SAO PAULO--There is "little chance" iron ore prices will rise significantly for a considerable period due to increases in market supplies, particularly from Australia and Brazil, a CRU Group analyst said Wednesday.
Indeed, spot prices for the steelmaking raw material should continue to decline slightly from their current levels of nearly $140 a metric ton delivered to China until 2016, Paul Scott, CRU's Group Manager - Steel, told delegates at the Brazilian Steel Institute's annual congress in Sao Paulo.
Iron ore spot prices were 20% lower in the first quarter than they were in the same 2011 period due to relatively weak steel production in China, according to CRU. Chinese steelmakers, which consume around 60% of world seaborne iron ore, made net losses in the first quarter, their first losses since 2000, Mr. Scott said.

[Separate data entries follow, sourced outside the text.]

HSE06 predicts that the S interstitial defect inside an unsupported 2H-MoS2 monolayer with 2% in-plane biaxial tensile strain has a most stable charge state for EF at midgap of 0.00 e, a stable charge state, max. of 1 e and a minimum stable defect charge q_min of 0.00 e.
HSE06 predicts that Ta on Mo's site in free-standing monolayer 2H-MoTe2 has a most stable charge state for EF at midgap of -1 e, a stable charge state, max. of 0.00 e and a minimum stable defect charge q_min of -1 e.
HSE06 predicts that Br_Se in free-standing monolayer 2H-WSe2 has a most stable charge state for EF at midgap of 1 e, a stable charge state, max. of 1 e and a minimum stable defect charge q_min of 0.00 e.
r2SCAN+rVV10 predicts that WS2 (2H, freestanding monolayer, 2% biaxial compression) with Nb in place of one W atom has a most stable charge state for EF at midgap of -1 e.
dielectric-dependent range-separated hybrid r2SCAN gives Ta substitutional at the Hf site of freestanding single-layer 1T-HfS2 (remark: a charge is only barely stable) a most stable charge state for EF at midgap of 1 e, a stable charge state, max. of 1 e and a minimum stable defect charge q_min of -2 e.
rev-vdW-DF2 gives Mo on Se's site in free-standing monolayer 2H-MoSe2 a most stable charge state for EF at midgap of 0.00 e.
HSE06 predicts that ruthenium adatom on free-standing monolayer hexagonal BN has a most stable charge state for EF at midgap of 0.00 e, a stable charge state, max. of 1 e and a minimum stable defect charge q_min of -1 e.
dielectric-dependent range-separated hybrid r2SCAN gives an adatom of Cl on free-standing monolayer InSe a most stable charge state for EF at midgap of 1 e, a stable charge state, max. of 1 e and a minimum stable defect charge q_min of -1 e.
r2SCAN+rVV10 predicts that Ga on S's site in free-standing monolayer GaS has a most stable charge state for EF at midgap of 0.00 e.
rev-vdW-DF2 predicts that C on S's site in free-standing monolayer 1T-SnS2 (remark: a further charge may be stable) has a most stable charge state for EF at midgap of 1 e.
HSE06 predicts that a vacancy of Se beside a vacancy of Se across the layer in free-standing monolayer SnSe (puckered) has a most stable charge state for EF at midgap of 0.00 e, a stable charge state, max. of 2 e and a minimum stable defect charge q_min of -2 e.
HSE06 predicts that La substitutional at the Pt site of freestanding single-layer 1T-PtSe2 has a most stable charge state for EF at midgap of -1 e, a stable charge state, max. of 1 e and a minimum stable defect charge q_min of -1 e.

We ran isotropic Eliashberg theory in r2SCAN on B3V in R-3m (spin-orbit: if heavy) and found that its isotropic Migdal–Eliashberg critical temperature is 5.3 K.
We ran r²SCAN on chalcopyrite MgP2Si (temperature: 300) and found that its κL along c at 300 K (r2SCAN-BTE) is 26.07 W/mK.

Calculated properties

[r²SCAN] Sc/a-Al₂O₃ (remark: a learned potential made the glass): electrode work function (WF) after interface cleavage = 3.189 eV, work per unit area to separate the interface without relaxation = 4.397 J m-2
[r²SCAN] crystalline TaTiC₂/a-HfSiO₄, with 7 O/nm² at the interface (remark: a learned potential made the glass): electrode work function (WF) after interface cleavage = 5.067 eV
[r²SCAN] La₃Zr/a-Al₂O₃ (remark: a learned potential made the glass): electrode work function (WF) after interface cleavage = 2.724 eV
[r²SCAN] Re₃Nb/a-HfSiO₄ (remark: a learned potential made the glass): electrode work function (WF) after interface cleavage = 3.734 eV, work per unit area to separate the interface without relaxation = 1.966 J m-2
[r²SCAN] NbSb on amorphous Al2O3 (remark: a learned potential made the glass): electrode work function (WF) after interface cleavage = 4.512 eV, work per unit area to separate the interface without relaxation = 0.354 J m-2
[r²SCAN] Fe₃Ni/a-Al₂O₃ (remark: a learned potential made the glass): electrode work function (WF) after interface cleavage = 4.180 eV, work per unit area to separate the interface without relaxation = 1.661 J m-2
[r²SCAN] CuTa/a-ZrO₂ (remark: a learned potential made the glass): electrode work function (WF) after interface cleavage = 4.126 eV, work per unit area to separate the interface without relaxation = 2.013 J m-2
[r²SCAN] Sr₃W/a-ZrO₂ (remark: a learned potential made the glass): electrode work function (WF) after interface cleavage = 2.690 eV
[r²SCAN] Ta₃Fe/a-Al₂O₃ (remark: a learned potential made the glass): electrode work function (WF) after interface cleavage = 3.965 eV, work per unit area to separate the interface without relaxation = 2.827 J m-2
[r²SCAN] crystalline WZrN₂/a-HfO₂, with 4.5 O/nm² at the interface (remark: a learned potential made the glass): electrode work function (WF) after interface cleavage = 5.388 eV
[r²SCAN] W3Cr on amorphous HfO2 (remark: a learned potential made the glass): electrode work function (WF) after interface cleavage = 4.155 eV, work per unit area to separate the interface without relaxation = 2.906 J m-2
[r²SCAN] Mo₃Zr/a-Al₂O₃ (remark: a learned potential made the glass): electrode work function (WF) after interface cleavage = 3.570 eV, work per unit area to separate the interface without relaxation = 2.663 J m-2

First-principles data

MoWSe3Te (P3m1) was studied in DFT (LDA), where its computed electronic band gap equals 0.30 eV.
Within DFT-HSE06, thallium potassium lead iodide (TlKPb2I6) (P4/mmm) is found to have a computed electronic band gap of 1.95 eV.
cadmium bismuth bromide (Cd2BiBr) (R-3m) (at 2 GPa) was studied in DFT-PBE, where its computed electronic band gap equals 0.00 eV.
Within HSE06@PBE, Al3P2As (Pmn21) is found to have a computed electronic band gap of 1.99 eV.
Within DFT-HSE06, ordered Si0.5Sn0.5 (P63mc) (+1% biaxial strain in the (0001) plane) is found to have a computed electronic band gap of 0.52 eV.
Ge3Si5 (Cmm2) (at 2 GPa) was studied in DFT-HSE06, where its computed electronic band gap equals 0.94 eV.
lead aluminum zirconium oxide (PbAl2ZrO6) (P4/mmm) was studied in HSE06@PBE, where its computed electronic band gap equals 3.21 eV.
Within PBE0, ordered Si0.25Ge0.75 (P63mc) is found to have a computed electronic band gap of 1.39 eV.
CdZnSSe (R3m) was studied in HSE06@PBE, where its computed electronic band gap equals 1.94 eV. Experiment gives Cd0.5Zn0.5S0.5Se0.5 (wurtzite, P63mc) a band gap of 2.45 eV (film, 300 K, optical transmission).
AuNa5O2S (P4/mmm) was studied in PBE0@PBE, where its computed electronic band gap equals 4.06 eV.
c-boron monoarsenide was studied in GW (G0W0@PBE), where its computed electronic band gap equals 1.78 eV. As measured, BAs (F-43m) has a band gap of 1.83 eV (zincblende, single crystal, UV-Vis transmission).
HfSiO4 (Cmmm) (-1.2% biaxial strain in the (001) plane) was studied in DFT-HSE06, where its computed electronic band gap equals 3.54 eV. Experiment gives unstrained HfSiO4 (amorphous) a band gap of 6.0 eV.
Within DFT-HSE06, WMoO6 (Pmma) is found to have a computed electronic band gap of 1.19 eV.
PIN (Amm2) (+1% biaxial strain in the (100) plane) was studied in DFT-PBE, where its computed electronic band gap equals 2.61 eV.
Mg4PbSiO8 (F-43m) (+3% biaxial strain in the (111) plane, other dimensions held) was studied in DFT-PBE, where its computed electronic band gap equals 1.57 eV.
HfO2 (P42/nmc) was studied in DFT-PBE, where its computed electronic band gap equals 4.68 eV. Experimentally, HfO2 (phase not stated) has a band gap of 5.93 eV.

"At the same time as iron ore demand has moderated, supply from major suppliers has increased sharply," Mr. Scott said, adding that this has been mainly due to recent more favorable climatic conditions in Australia and Brazil which has led to higher exports.
Chinese steel demand is now expected to slow to 4-5% annually, lower than in recent years when steel demand growth typically exceeded China's gross domestic product growth rates, according to Mr. Scott.

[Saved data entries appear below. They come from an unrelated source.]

Simulation summary

crystal  symmetry  case  method  remark  result
GeF2  P212121  Pb-on-Ge substitution, 1 out of 8  DD-RSH-CAM  -  calculated widest band gap in the vicinity of the Fermi level 6.681 eV; calculated energy gap between occupied and unoccupied states 6.681 eV
eldfellite (FeNaS2O8)  -  Ru-on-Fe substitution, 1 out of 4  r2SCAN+rVV10  not the ground state; doubtful: it includes the strain energy of another functional's geometry  substitution energy 2.45 eV
FeLa2LiO6  R-3  -  vdW-DF-C09  not the ground state  calculated widest band gap in the vicinity of the Fermi level 0.606 eV; calculated energy gap between occupied and unoccupied states 0.606 eV
Ni7Cu2  P-62m  (10-10) surface, 5.9 Å film  r2SCAN meta-GGA  -  density of states N(E) averaged over approximately EF ± 0.2 eV 0.836 states/eV per atom; spin polarization around the Fermi energy -64.59 %; maximum spin magnetic moment on a single atom 0.886 Bohr magnetons
BaCa2Br6  P-31m  (11-20) surface, 7.4 Å film  r2SCAN meta-GGA  -  VBM depth below vacuum 7.14 eV
Mn2PbCl6(11-20) surface  P-31m  d_slab = 9.7 Å  HSE06 hybrid DFT  -  VBM depth below vacuum 7.36 eV
FeLi2Br4  Cmmm  Bi-on-Fe substitution, 1 out of 4  TASK  -  cell spin magnetic moment 11 Bohr magnetons; maximum spin magnetic moment on a single atom 3.479 Bohr magnetons
ZnTa2Ti2(010) surface  Fmmm  d_slab = 8.7 Å  r2SCAN meta-GGA  -  surface energy σ 2.02 J m⁻²
SrTiNiAs2  I-4m2  (100) surface, 3.9 Å film  HSE06 hybrid DFT  -  VBM depth below vacuum 4.31 eV
AlCuSSe(010) surface  Cc  d_slab = 11.5 Å  GGA-PBEsol  -  surface energy σ 0.53 J m⁻²
Nb3S4  P63/m  C-on-S substitution (4-fold site), with 12.5% carbon  r2SCAN+SOC  -  density of states N(E) averaged over approximately EF ± 0.4 eV 0.387 states/eV per atom
CaIrSn  P-62m  (10-10) surface, 12.4 Å film  MACE-MPA-0 (machine-learned potential)  -  surface energy σ 0.96 J m⁻²
ZnAuMgBa  R3m  neutral Mg vacancy, 32-atom host supercell, chemical potentials taken from the elemental phases  r2SCAN meta-GGA  -  formation energy E_f 1.03 eV
Ag3Pt  Pm-3m  Fe-on-Pt substitution, 1 out of 8  r2SCAN meta-GGA  doubtful: the run may have ended in a false, metastable or unconverged electronic or spin state  substitution energy 1.47 eV
InPt2Hf2Sb  I-42d  -  GGA-PBEsol  doubtful  electron effective mass m* 0.74 m₀
SnPd5  R32  neutral H interstitial defect, periodic cell with 24 atoms  r2SCAN+rVV10  -  density of states N(E) averaged over approximately EF ± 0.4 eV 0.599 states/eV per atom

{"formula": "W2MoS3Se3", "sg": "Cm", "case": "sheet, 2 layers", "xc": "PBE+D3(BJ)", "average nearest-neighbour interatomic distance [Å]": 2.445, "vertical height h between the lowest and highest atoms [Å]": 9.697, "average interlayer spacing [Å]": 6.260}
{"formula": "chalcopyrite silver gallium sulfide(110)", "sg": "I4̄2d, #122", "case": "18.0 Å thick film", "xc": "DFT (r2SCAN)", "theoretical smallest direct gap [eV]": 1.903, "observed": "bulk AgGaS2 (chalcopyrite, I-42d): band gap 2.7 eV (298 K)"}
{"formula": "ZrAl₂O₅", "sg": "Cmcm, #63", "xc": "MACE-MPA-0 (machine-learned potential)", "formation energy from the elements [eV/atom]": -3.24}
{"formula": "In2PSb", "sg": "Pmn21", "xc": "PET-OMat-S+D3(BJ) (machine-learned potential)", "bulk modulus K [GPa]": 50}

Still, "iron ore exports from Australia and Brazil will increase sharply," by more than 18 million metric tons a year between 2014 and 2016, particularly from Australia, where new projects will start up, he said.
Australia should increase its stake in the total iron ore export market to nearly 50% by 2016, Mr. Scott said.
The saving grace for the world's big iron ore exporters including BHP Billiton PLC (BHPB.LN), Rio Tinto PLC (RIO.LN) and Vale SA (VALE, VALE5.BR) is that China is becoming increasingly dependent on imports of iron ore as some of its own high-cost iron ore mines are unable to compete in a lower price environment, he said.